Kafka duplicate consumption expected as a result of rebalancing?

273 views Asked by At

This is a conceptual description of a Kafka duplicate consumption scenario that we are seeing in our load test environment:

  • GIVEN Two application instances on separate EC2 instances with one Kafka consumer each and same consumer group ID.
  • GIVEN Consumption with a Spring BatchAcknowledgingMessageListener which synchronously consumes a batch and then calls Acknowledgment.acknowledge().
  • GIVEN single-threaded ConcurrentMessageListenerContainer with AckMode MANUAL_IMMEDIATE and syncCommits enabled.
  • WHEN One of the application instances shuts down (its consumer leaves the consumer group)
  • THEN The consumer group is rebalanced so that the remaining consumer gets all of the partitions.
  • WHEN The first application instance starts again (its consumer joins the consumer group).
  • THEN The consumer group is rebalanced so that each consumer gets half of the partitions.
  • THEN A handful of messages are successfully consumed by both consumers.
  • THEN The consumer that gets half of its partitions revoked logs one or more of this type of message before the partition revocation is logged: 2022-11-17 08:24:21,809 INFO [consumer-0-C-1] o.a.k.c.c.i.ConsumerCoordinator [ConsumerCoordinator.java:1156] [Consumer clientId=consumer-xms-batch-mt-callback-3, groupId=xms-batch-mt-callback] Failing OffsetCommit request since the consumer is not part of an active group

This happens sometimes when executing a test case with application instance restart during moderate traffic load (consumption of 1000 records per second). By contrast, when there is no duplication, the partition revocation is logged first and only after that there are log entries for failing offset commits.

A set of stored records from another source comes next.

In 0.584 9.557 11.835
Zn 3.26 11.025 11.81
O 11.759 10.579 11.921
In 8.12 12.598 12.031
O 4.702 6.133 12.217
O 1.926 7.819 12.263
O 6.573 11.349 12.269
O 7.808 6.334 12.45
Cl 4.15 2.928 12.537
Zn 3.9 7.962 12.494
Ga 0.882 1.308 12.58
O 12.852 2.74 12.623
O 3.897 12.617 12.633
O 13.135 12.937 12.686
O 6.768 0.957 12.979
O 7.224 3.539 13.025
O 0.001 5.918 12.959
O 9.896 12.914 12.966
Zn 11.507 6.861 13.123
In 8.637 8.123 13.091

A periodic cell (ClGa12In48O101Zn12, charge +1), relaxed in HSE06:
174
Lattice="13.1748 0 0 0 13.1748 0 0 0 13.1748" pbc="T T T"
In 1.154 4.096 0.023
O 1.872 10.594 0.136
In 8.886 4.81 0.216
O 10.268 3.124 0.474
Ga 11.354 10.082 0.504
Ga 1.325 6.912 0.566
O 12.627 8.683 0.616
O 9.603 9.858 0.742
In 5.619 12.413 0.707
O 1.751 2.162 0.792
In 4.551 4.993 0.784
Zn 9.703 1.217 0.901
O 2.474 5.42 1.018
O 9.935 6.663 1.028
Zn 0.684 11.954 1.074
Ga 6.678 2.271 1.199
O 3.949 8.532 1.289
Ga 3.047 10.124 1.557
O 7.493 8.255 1.655
O 12.275 10.908 1.889
O 7.403 11.921 1.883
O 5.563 3.606 1.955
In 11.472 2.879 2.116
O 4.453 11.196 2.064
O 8.312 1.971 2.224
O 8.169 4.972 2.248
O 1.371 7.687 2.184
O 5.692 0.889 2.276
O 11.162 0.875 2.26
O 4.823 6.219 2.426
Ga 0.201 9.176 2.382
In 8.464 10.249 2.475
O 0.036 3.74 2.624
In 5.603 8.223 2.585
O 0.751 13.132 2.749
In 1.313 1.979 2.815
In 8.859 6.906 2.802
O 1.645 10.373 2.766
In 7.994 0.206 3.246
In 2.891 6.765 3.2
In 11.671 12.357 3.312
Zn 8.897 3.56 3.442
In 6.316 4.924 3.365
O 3.197 2.495 3.467
Ga 4.596 1.315 3.686
O 6.518 9.779 3.66
O 9.615 11.941 3.656
O 9.334 8.761 3.754
O 12.655 8.588 3.959
In 5.341 11.447 3.981
O 10.71 3.236 4.101
O 6.836 6.92 4.167
In 1.705 11.993 4.248
O 3.793 12.858 4.327
O 9.928 6.043 4.388
O 4.118 8.032 4.38
O 1.948 5.586 4.567
In 12.585 4.147 4.743
O 7.661 4.105 4.828
O 6.793 12.681 4.756
O 0.837 2.584 4.884
In 2.924 3.78 5.045
O 4.815 4.787 4.989
In 11.179 7.497 4.982
O 12.755 11.523 4.968
In 7.656 8.702 5.096
O 5.372 2.019 5.187
O 8.778 1.055 5.417
O 2.197 10.395 5.558
Zn 9.123 12.144 5.569
In 0.303 9.512 5.66
In 5.287 6.652 5.776
O 1.744 0.137 5.937
Zn 8.663 5.607 5.882
O 12.448 5.854 5.886
Zn 6.13 3.695 5.978
O 8.163 10.489 6.042
In 10.039 2.483 6.197
In 3.746 9.178 6.177
O 4.871 11.029 6.153
In 6.787 0.935 6.32
Ga 0.619 1.513 6.366
O 11.487 8.921 6.429
O 8.82 7.654 6.565
O 5.98 8.555 6.594
In 3.583 12.667 6.634
O 12.142 0.713 6.656
O 11.959 3.219 6.683
In 1.529 6.124 6.669
O 2.108 4.117 6.873
O 3.642 7.062 7.029
O 0.875 8.008 7
O 6.771 5.716 7.069
O 10.269 11.657 7.128
In 12.296 11.925 7.114
O 9.448 4.296 7.232
In 9.649 9.566 7.32
In 6.556 10.734 7.436
O 5.044 0.56 7.648
O 6.593 2.774 7.638
In 11.694 4.933 7.84
O 0.308 10.425 7.848
O 7.476 12.724 7.817
In 7.298 7.608 8.097
O 9.852 1.327 8.168
O 0.911 1.729 8.253
O 3.351 9.361 8.312
In 12.438 8.338 8.373
O 2.61 12.163 8.408
Zn 4.818 2.362 8.491
In 7.678 4.36 8.528
O 0.591 5.557 8.619
O 7.876 9.566 8.617
Zn 9.282 12.473 8.579
In 11.912 1.638 8.65
O 11.133 6.652 8.741
Ga 1.968 10.453 8.737
Ga 3.978 7.698 8.797
In 1.439 3.658 8.894
O 10.804 9.442 9.015
O 3.417 3.315 9.235
Ga 6.171 13.142 9.209
O 5.731 11.365 9.331
O 12.098 3.53 9.502
O 8.126 6.24 9.499
O 5.696 7.712 9.546
O 12.421 12.903 9.491
In 1.295 13.113 9.623
Ga 9.158 1.736 9.803
O 3.112 6.536 9.837
O 5.277 1.313 10.212
O 8.453 3.336 10.199
O 5.941 4.397 10.21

Is duplicate consumption expected behaviour in this use case? I would think not, and I have a hard time understanding how it's even possible with a synchronous consumer. My understanding is that the listener thread always does polling and consumption sequentially, and that partition revocation happens during polling.

We are using kafka-clients version 3.1.1 and spring-kafka version 2.8.6, and I haven't found any known defect that explains the duplication.

We started off with AckMode MANUAL, then changed to MANUAL_IMMEDIATE in case it could be tied to deferred commits.

1

There are 1 answers

0
Mikael Carlstedt On

Reported as a spring-kafka defect, fix will be included in release 3.0.1.